“White nationalism is the belief that national identity should be built around white ethnicity, and that white people should therefore maintain both a demographic majority and dominance of the nation’s culture and public life,” notes Eric Kaufmann, professor at the University of Birkbeck College in the University of London, in an analysis cited by Patricia Chavira in The New York Times.* In her text, the editor of the Spanish version of the U.S. newspaper also includes what the scholar who studies racial majorities considers to be the difference between the terms supremacy and nationalism: “White supremacy is based on a racist belief that white people are innately superior to people of other races; white nationalism is about maintaining political and economic dominance, not just a numerical majority or cultural hegemony.”* The manifesto associated with the perpetrator of the El Paso attack is considered one of white nationalist ideology.
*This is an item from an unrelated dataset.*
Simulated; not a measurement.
{"formula": "FeCo2Ni9", "space_group": "P4/mmm", "property": "optical response and colour of a metal", "method": {"name": "r²SCAN", "program": "dft", "known_error": "In our tests on 21 metals, its reflectance near 633 nm missed the measured one by 4 percentage points in the median, but by 19 to 28 in copper, TiN and AuAl₂, and in an earlier test by 38 in VN."}, "notes": ["The spectrum is that of independent particles, without local fields or spin–orbit coupling. The free electrons' damping isn't calculated, but taken as 0.1 eV. The transitions between bands are smeared by 0.1 eV, and their lifetimes, which would smooth peaks and dips, are left out.", "A reflectance is a flat surface's at normal incidence, and the colour is that of its mirror reflection in daylight. They and ε are means over polarisations. The film is free-standing and has that mean ε, and the sunlight is AM1.5G. The sphere is far smaller than the wavelength, and a value for a range is a mean over photon energy.", "These are the figures of the magnetic order that is given, and can change much with that order. The plasma energy and colour can be far off if the moments are false.", "The lowest plasmon is taken as the first energy at which ε₁ rises through zero with an ε₂ under 2, or under 5 if that zero is sharp. The strongest peak of energy loss can lie far higher. Over 8 eV ε₁ often grazes zero, so the plasmon can be many eV wide, and another zero could have counted. Its energy hasn't been tested against measurement.", "The remaining notes are on the crystal's structure and ground state.", "r²SCAN puts the magnetic metals Cr, Fe and Co too low in energy beside many of their compounds, so one that has been made can seem unstable, most of all where that element is among its competing phases.", "r²SCAN can give a metal moments that are too large, or that the real one lacks, and can choose the wrong order."], "values": {"unscreened_plasma_energy_of_free_electrons_eV": 6.79, "least_unscreened_plasma_energy_over_polarisations_eV": 6.56, "polarisation_of_plasmon_and_onset": "none, as they are those of the mean ε", "lowest_plasmon_eV": 11.5, "interband_onset_eV": null, "reflectance_percent": {"450 nm": 66, "550 nm": 67, "633 nm": 68, "650 nm": 68}, "permittivity_at_633_nm": {"ε1": -13, "ε2": 27}, "interband_ε2": {"0.5 eV": 37, "0.75 eV": 34, "1 eV": 33, "1.25 eV": 34, "1.5 eV": 33, "2 eV": 26, "3 eV": 14, "5 eV": 4.1}, "plasmonic_quality_−ε1/ε2_at_633_nm": 0.47, "colour_CIELAB": {"L*": 86, "a*": 1, "b*": 1, "C*": 1}, "sunlight_absorbed_by_an_opaque_piece_percent": 29, "daylight_through_a_10_nm_film_percent": 17, "width_of_hyperbolic_range_eV": 0.0, "absorption_of_a_small_sphere_in_water_um2_per_um3": {"400 to 700 nm": 12, "700 to 1350 nm": 3.8}, "mean_interband_ε2_from_800_to_2500_nm": 34}, "structure": {"cell": {"a": 3.478, "c": 10.621}, "sites": [["Fe", "1a", 0, 0, 0], ["Co", "2g", 0, 0, 0.3337], ["Ni", "1c", 0.5, 0.5, 0], ["Ni", "2e", 0, 0.5, 0.5], ["Ni", "2h", 0.5, 0.5, 0.3336], ["Ni", "4i", 0, 0.5, 0.1669]], "relaxed_in": "r²SCAN", "starting_structure": "a calculated one from the Alexandria database"}, "ground_state": {"method": "r²SCAN", "program": "dft", "energy_above_hull_meV_per_atom": 23, "magnetic_order": "ferromagnetic"}, "notes_on_the_results": {"notes": ["The free electrons' plasma energy is 6.79 eV (6.9 across c and 6.6 along c). The mean ε₁ first rises through zero at 10.30 eV, but with an ε₂ of 2.2 that is too damped to count as a plasmon. With such a loss a zero counts only if its width is under a fifth of its energy, and this one's width is 6.88 eV. The lowest zero that is sharp, or has little loss, is the plasmon at 11.50 eV.", "Up to 8 eV, the mean ε₂ of the transitions between bands has a local peak of 5.9 at 6.4 eV. It is already over 1 at 0.3 eV, the lowest energy that is looked at, so no onset is given. A clear window, in which it stays under 1 just above the plasmon, is looked for only where the plasmon lies under 5 eV.", "At 633 nm, depending on the polarisation, it reflects 66% across c and 72% along c, a contrast of 5 points by the unrounded values.", "Between 0.5 and 5 eV, a small sphere of it in water absorbs with its most prominent peak at 4.97 eV, where its cross-section for each volume is 120 μm² per μm³ and ε is −2.4 + 4.0i. The sphere's plasmon needs ε₁ near −3.5 and a small ε₂."]}, "run_times": {"this_property": ["r²SCAN single point with independent-particle optics (12 atoms, 726 k-points, 363-point k-mesh for the optics, 219 bands, k·p interpolation between the k-points, spin-polarised): 68 s on 16 vCPUs (AMD EPYC)."]}}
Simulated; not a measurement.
{"material": "amorphous Al₇₈Mg₂₂ oxide", "nominal_atomic_percent": {"Al": 32.64, "Mg": 9.21, "O": 58.16}, "how_its_cells_were_made": "The learned potential PET-MAD-S 1.6 cooled 6 melts of about 98 atoms (starting temperature 3100 to 3600 K) at 68 to 79 K/ps, with its pressure corrected to DFT's, to 45% of their starting temperature, and then to 300 K in a few ps. VASP, in r²SCAN+rVV10 without spin, then relaxed each glass's atoms and volume at 0 K. Springs kept the hot anions from pairing. So fast a quench leaves more disorder than a real glass has, and the composition may really crystallise or unmix.", "cell": "Number 3 of 6. One cell's values scatter about the glass's.", "atoms_in_the_cell": {"Al": 32, "Mg": 9, "O": 57}, "structure": {"method": "A learned potential's quench, last relaxed in r²SCAN+rVV10 by our DFT code.", "cubic_cell_side_angstrom": 10.183, "positions_angstrom": {"Al": [[4.01, 0.61, 3.38], [4.47, 5.66, 1.77], [5.16, 2.3, 5.81], [8.37, 9.05, 2.98], [5.22, 2.58, 8.78], [6.6, 6.17, 3.7], [0.44, 2.35, 1.01], [8.17, 2.42, 9.17], [0.91, 5.63, 7.61], [7.45, 1.07, 6.61], [9.76, 8.94, 7.29], [1.36, 6.39, 2.07], [1.72, 0.95, 9.48], [2.7, 0.8, 6.5], [6.23, 3.79, 1.18], [1.39, 8.13, 9.65], [0.7, 9.44, 4.71], [6.54, 1.74, 3.33], [9.08, 9.79, 10.17], [9.39, 6.39, 4.65], [8.08, 6.32, 8.2], [3.12, 4.04, 7.2], [9.94, 4.94, 0.09], [4.15, 9.83, 9.17], [5.71, 5.75, 6.59], [3.36, 7.88, 3.66], [4.14, 4.09, 4.23], [7.64, 6.84, 1.12], [4.78, 9.22, 6.02], [1.29, 2.29, 3.92], [7.48, 8.21, 5.82], [5.28, 7.1, 9.38]], "Mg": [[8.5, 4.01, 6.02], [1.23, 4.79, 4.95], [2.88, 7.4, 6.86], [5.85, 9.46, 1.73], [2.87, 4.54, 9.88], [3.65, 2.08, 1.24], [1.29, 9.64, 2.09], [8.89, 4.11, 2.78], [0.04, 1.77, 6.59]], "O": [[4.09, 6.26, 0.15], [1.32, 5.1, 0.84], [1.42, 0.88, 5.19], [3.74, 9.62, 7.43], [8.43, 8.65, 1.14], [0.09, 3.14, 5.18], [1.05, 7.85, 1.14], [0.16, 2.79, 2.62], [6.4, 6.89, 5.35], [7.02, 7.58, 2.7], [6.97, 2.02, 5.15], [8.74, 8.04, 4.57], [9.62, 5.72, 8.76], [2.43, 1.18, 2.74], [5.27, 8.79, 9.97], [6.34, 5.54, 1.52], [1.8, 8.57, 3.68], [7.14, 0.07, 3.14], [8.91, 5.62, 1.33], [6.62, 3.13, 9.76], [8.51, 2.51, 7.43], [1.43, 1.02, 7.79], [2.5, 9.56, 9.82], [4.3, 9.09, 2.87], [0.44, 5.94, 3.52], [5.02, 5.42, 3.54], [10.09, 8.91, 9.0], [8.07, 5.23, 4.21], [0.32, 0.62, 0.54], [2.0, 2.43, 0.22], [1.78, 7.0, 8.42], [3.93, 7.88, 5.31], [7.07, 6.81, 9.57], [4.15, 0.47, 5.19], [2.42, 5.49, 6.33], [9.95, 5.67, 6.15], [7.25, 3.05, 2.38], [5.9, 1.76, 7.38], [3.06, 6.47, 2.61], [6.49, 9.57, 6.22], [4.24, 1.34, 9.57], [0.92, 8.57, 6.25], [9.89, 9.92, 3.29], [2.48, 3.68, 4.01], [4.9, 6.9, 7.67], [8.39, 7.78, 7.25], [7.23, 5.15, 7.22], [1.63, 4.16, 8.25], [4.87, 2.51, 4.03], [3.42, 2.42, 6.54], [4.86, 4.31, 5.92], [9.45, 3.21, 10.16], [9.0, 0.13, 6.48], [8.02, 0.72, 9.44], [4.27, 4.01, 8.54], [5.17, 1.15, 2.08], [4.41, 3.88, 1.32]]}}, "density": {"method": "The volume that VASP's r²SCAN+rVV10 gave after the learned potential's quench.", "known_error": "It was 4% from the measured density (root mean square) in 45 oxide glasses and dense films.", "g_per_cm3": 3.14}, "thermal_conductivity": {"method": "Calculated by the harmonic theory of Allen and Feldman, in r²SCAN+rVV10 without spin, by our plane-wave PAW DFT code. That relaxed the cell's atoms again at its volume, to 0.003 eV/Å, and found its force constants by perturbation theory, at 500 eV and Γ. They were interpolated to 4×4×4 wavevectors, with the long-ranged forces of the Born charges. A mode's diffusivity sums its couplings to the others by the heat flux, and we gave that sum's delta function a Gaussian's standard deviation of 1.5 meV, which is four spacings of the lower half of the modes. The modes have Bose–Einstein statistics, and the structure is frozen at every temperature. Anharmonicity, the long free paths of sound waves, any electrons' heat and a film's interfaces are left out.", "known_error": "It usually reads low, and it failed its check on films. For about 55 bulk oxide glasses at room temperature, it gave a median 0.8 of the measured value, and 0.65 to 1.1 for eight in ten. About a quarter of those were measured as diffusivities, which we multiplied by our own heat capacities. For 19 oxide and nitride films the median was 0.8 too, but that range was 0.5 to 1.6, and it predicted the changes between one laboratory's films no better than assuming none. In–Zn and In–Ga–Zn oxides read 0.45 to 0.75, and no oxide of Hf or Zr could be checked. Other temperatures are nearly unchecked, and the cold values can be much lower still, as Si₃N₄'s was at 100 K.", "at_300_k_w_per_m_k": 1.53, "along_x_y_and_z_at_300_k_w_per_m_k": [1.52, 1.44, 1.63], "by_temperature_w_per_m_k": {"100 K": 0.594, "150 K": 0.942, "200 K": 1.2, "250 K": 1.39, "300 K": 1.53, "400 K": 1.7, "500 K": 1.8, "600 K": 1.86}}, "dielectric_response": {"method": "Perturbation theory in r²SCAN+rVV10 by our DFT code, on a shifted 2×2×2 mesh, with the ions' part from the harmonic modes at Γ. One soft mode can dominate that part in a cell.", "known_error": "These weren't themselves checked against measurements. In 356 oxide cells both constants were a median 2% above those of a method in VASP, whose static constant erred by about 25% against measured oxides. That one was 1.6 to 1.8 times too high for five of nine films with much La or Zr, and only 0.4 to 0.6 of the four highest measured constants, those of Nb₂O₅, SrTa₂O₆, LaLuO₃ and a bismuth borate.", "electronic_dielectric_constant": 2.82, "static_dielectric_constant": 9.51, "mean_born_charges_e": {"Al": 2.71, "Mg": 2.03, "O": -1.84}}, "run_times": ["r²SCAN+rVV10 relaxation, perturbation theory with a field and Allen–Feldman sums in our DFT code (98 atoms): 377 s on 16 vCPUs (AMD EPYC)."]}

“Make America Great Again” turned into gasoline for the nationalist movement in the United States. And now its adherents are more empowered than ever, with the inventor of that phrase making decisions in the White House and seeking reelection. Donald Trump has been the inspiration for those who rebuke Latinos in fast food restaurants, as well as those who call themselves enemies of immigrants and of those who go out with rifles in their hands to hunt them. In the same way, he was the gunpowder that emboldened people like Patrick Crusius, the young man who murdered 22 people in El Paso less than a month ago.
It is necessary, and urgent, that we call things what they are. Just as experts differentiate between nationalism and supremacy, so should we also call events like the one on Aug. 3 what they are. And, accordingly, they must be called terrorism.
Our country said it first, and the 35 members of the Organization of American States now support us. It was, and is, terrorism. What happened in that mall, a self-confessed attack on the Mexican community, is not an isolated event but instead the result of that rhetoric of hatred that adapts itself to the human environment of any region of the world. In this case, it is not a matter of a place in the Arab world blown up by grenades or by a suicidal member of an organization; it was more like the shots detonated in three New Zealand mosques, where more than 50 people died. That is what the El Paso shooting was. Pure terrorism. An attack against a group because someone acted upon the idea that only he and his have the right to be there, to be visible and all that that implies.
“Does anyone doubt that it would be called terrorism if Crusius had the last name Mohammed and his victims were Anglo-Saxons?” asked Daniel Millan in the newspaper Reforma. He also noted that between 2009 and 2018, more than twice the number of people died in the United States, all of them the prey of that rhetoric that, in the end, begins in the hatred of supremacists, than were killed by Islamic terrorists. We’ll have to wait for the statistics on this year.
It is a supremely important step, which the Mexican Secretariat of Foreign Affairs is advocating, that what happened in Texas be considered a terrorist act, because that involves a change in the understanding of the narrative, and only in that way can we embark on a path that allows us to address it.
*Editor’s note: This quote, accurately translated, could not be verified.